Thanks for the prompt reply.

I got this

( input_depth + 2*pad - kernel )/ stride + 1 = input_depth

when I was going through some of Andrew Ng’s video.
I think he is trying to teach us the intuition but I guess there are more parameters like
dilation that I’m not exposed to.

I understood that (4,4) or (2,2) is reducing by a factor of 4 or 2 ?
Is it uncommon to use non square kernels?

So do we usually hand calculate these outputs or do we leave it for Pytorch to do so? Or do we need to understand some of these things under hood but let Pytorch to do the heavy lifting.

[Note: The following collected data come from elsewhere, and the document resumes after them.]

the Sr₀.₅Pb₀.₅Ti₀.₇₅Ge₀.₂₅O₃/LaAlO₃ interface, coherently strained to (001)-oriented KTaO₃ was studied in an ML model of a dielectric-dependent hybrid with spin–orbit coupling (remark: this method failed a lab check), where its conduction band offset ΔEc (positive if lower in Sr₀.₅Pb₀.₅Ti₀.₇₅Ge₀.₂₅O₃) equals 1.63 eV.
Within an ML model of a dielectric-dependent hybrid with spin–orbit coupling, the β-AlIn₀.₂₅Ga₀.₇₅O₃/β-Ga₂O₃ interface, coherently strained to (001)-oriented β-Al₁.₅In₀.₅O₃ (remark: this method failed a lab check) is found to have a conduction band offset ΔEc (positive if lower in β-AlIn₀.₂₅Ga₀.₇₅O₃) of -0.53 eV.
the PbTiO₃/BiGaO₃ interface, coherently strained to (001)-oriented LSAT was studied in an ML model of a dielectric-dependent hybrid with spin–orbit coupling (remark: this method failed a lab check), where its conduction band offset ΔEc (positive if lower in PbTiO₃) equals 0.71 eV.
the LaInO₃/SrHfO₃ interface, coherently strained to (001)-oriented YLuO₃ was studied in an ML model of a dielectric-dependent hybrid with spin–orbit coupling (remark: this method failed a lab check), where its conduction band offset ΔEc (positive if lower in LaInO₃) equals 0.83 eV.
the β-AlGaO₃/β-AlIn₀.₂₅Ga₀.₇₅O₃ interface, coherently strained to (2̄01)-oriented β-Ga₂O₃ was studied in an ML model of a dielectric-dependent hybrid with spin–orbit coupling (remark: this method failed a lab check), where its conduction band offset ΔEc (positive if lower in β-AlGaO₃) equals -0.18 eV.
Within an ML model of a dielectric-dependent hybrid with spin–orbit coupling, the Ba₀.₅Pb₀.₅TiO₃/K₀.₅Na₀.₅Ta₀.₇₅Nb₀.₂₅O₃ interface, coherently strained to (001)-oriented SrHfO₃ (remark: this method failed a lab check) is found to have a conduction band offset ΔEc (positive if lower in Ba₀.₅Pb₀.₅TiO₃) of 0.15 eV.
Ca0.5Pb0.5HfO3/K0.5Na0.5TaO3 on SrZr0.25Hf0.75O3(001) was studied in an ML model of a dielectric-dependent hybrid with spin–orbit coupling (remark: this method failed a lab check), where its conduction band offset ΔEc (positive if lower in Ca₀.₅Pb₀.₅HfO₃) equals -1.61 eV.
Within an ML model of a dielectric-dependent hybrid with spin–orbit coupling, the β-Al₁.₅In₀.₂₅Ga₀.₂₅O₃/β-Al₀.₂₅In₀.₂₅Ga₁.₅O₃ interface, coherently strained to (2̄01)-oriented β-Al₀.₂₅In₀.₂₅Ga₁.₅O₃ (remark: this method failed a lab check) is found to have a conduction band offset ΔEc (positive if lower in β-Al₁.₅In₀.₂₅Ga₀.₂₅O₃) of -0.85 eV.
Within an ML model of a dielectric-dependent hybrid with spin–orbit coupling, the β-(Al₀.₃₇₅Ga₀.₆₂₅)₂O₃/β-AlGaO₃ interface, coherently strained to (010)-oriented β-Ga₂S₃ (remark: this method failed a lab check) is found to have a conduction band offset ΔEc (positive if lower in β-Al₀.₇₅Ga₁.₂₅O₃) of 0.30 eV.
LaAl0.25In0.75O3/AgNbO3 on KNbO3(001) was studied in an ML model of a dielectric-dependent hybrid with spin–orbit coupling (remark: this method failed a lab check), where its conduction band offset ΔEc (positive if lower in LaAl₀.₂₅In₀.₇₅O₃) equals -2.53 eV.
Within an ML model of a dielectric-dependent hybrid with spin–orbit coupling, K0.5Na0.5NbO3/BaTi0.5Ge0.5O3 on KNbO3(001) (remark: this method failed a lab check) is found to have a conduction band offset ΔEc (positive if lower in K₀.₅Na₀.₅NbO₃) of 1.37 eV.
Within an ML model of a dielectric-dependent hybrid with spin–orbit coupling, LaAl0.25Sc0.75O3/La0.5Bi0.5Al0.25Sc0.75O3 on BaTiO3(001) (remark: this method failed a lab check) is found to have a conduction band offset ΔEc (positive if lower in LaAl₀.₂₅Sc₀.₇₅O₃) of -1.68 eV.
Within an ML model of a dielectric-dependent hybrid with spin–orbit coupling, the β-(Al₀.₆₂₅Ga₀.₃₇₅)₂O₃/β-(Al₀.₃₇₅Ga₀.₆₂₅)₂O₃ interface, coherently strained to (2̄01)-oriented β-AlIn₀.₂₅Ga₀.₇₅O₃ (remark: this method failed a lab check) is found to have a conduction band offset ΔEc (positive if lower in β-Al₁.₂₅Ga₀.₇₅O₃) of -0.45 eV.
Within an ML model of a dielectric-dependent hybrid with spin–orbit coupling, the LaAl₀.₅Lu₀.₅O₃/PbZrO₃ interface, coherently strained to (001)-oriented SrTiO₃ (remark: this method failed a lab check) is found to have a conduction band offset ΔEc (positive if lower in LaAl₀.₅Lu₀.₅O₃) of -2.79 eV.
the β-AlGaO₃/β-Al₀.₇₅In₀.₅Ga₀.₇₅O₃ interface, coherently strained to (2̄01)-oriented β-AlGaO₃ was studied in an ML model of a dielectric-dependent hybrid with spin–orbit coupling (remark: this method failed a lab check), where its conduction band offset ΔEc (positive if lower in β-AlGaO₃) equals -0.80 eV.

Yes, the spatial reduction would be 4x and 2x for these kernel shapes and strides.
It might be uncommon to use non-square kernels, but this doesn’t mean that you shouldn’t use them in your model, if you think they make sense for whatever reason.

You could calculate it manually, but for complicated use cases with an uncommon stride, dilation etc., I just print the output shape and adapt the parameters to match my desired output.


  1. I manually calculated all the conv2d values
    and also the FC1 and FC2 dimensions. Is there a way that it can be calculated by pytorch?

**Coincidentally, here with the use of padding 1, input equates to output before Pooling, hence
it’s slightly easier over here.

  1. At line 41, is -1 referring to the batch size since we converted the rest to 4W * 4H * 64 final depth ?

  2. I understand that I did a resnet transfer learning before and it can achieve >90% but when I use CNN, I only managed to obtain ~70% based on this network. Conceptually would it be better to just use transfer learning instead OR this is just an ‘entry level’ CNN that will lead to a much better one that may or may not be better than transfer learning?


  1. There might be utility functions in the wild, but I would recommend to use a dummy input tensor, print all necessary activation shapes, and set the input features of linear layers in this way.
    Since each forward pass is dynamic in PyTorch and the computation graph will be created during the forward pass, the shape inference is not straightforward to calculate in eager mode.

  2. Yes, the activation will be flattened to [batch_size, 4*4*64]. I would generally recommend to use x.view(x.size(0), -1) to keep the batch size and run into shape mismatch errors instead of changing the batch size, which would be harder to debug.

  3. That might be expected, as a pretrained ResNet is quite powerful for a variety of tasks.

Also I realise that if my input is RGB the input/yellow needs to be 3 and if it’s grayscale it needs to be 1. Slowly trying to provide intuition.


I don’t quite understand how to do this. As mentioned, I think this is the portion that I’m kinda lost ( I do not know how to debug/go to manual mode ). Is there any tutorial that explain on this?

But I did google and manage to find from Pytorch 60mins blitz from the documentation.

which I adapted to my code [51] . but I’m not sure how to proceed from here.

Also, I find this is pretty neat and with this I do not need to calculate the FC.


You would add print(x.shape) statements into the forward method to all places, where you don’t know the activation shape or don’t want to calculate it manually for the current input shape.

The num_flatten_features don’t avoid calculating the in_features as 16*6*6, but help you to flatten the tensor. I would still recommend to use x.view(x.size(0), -1).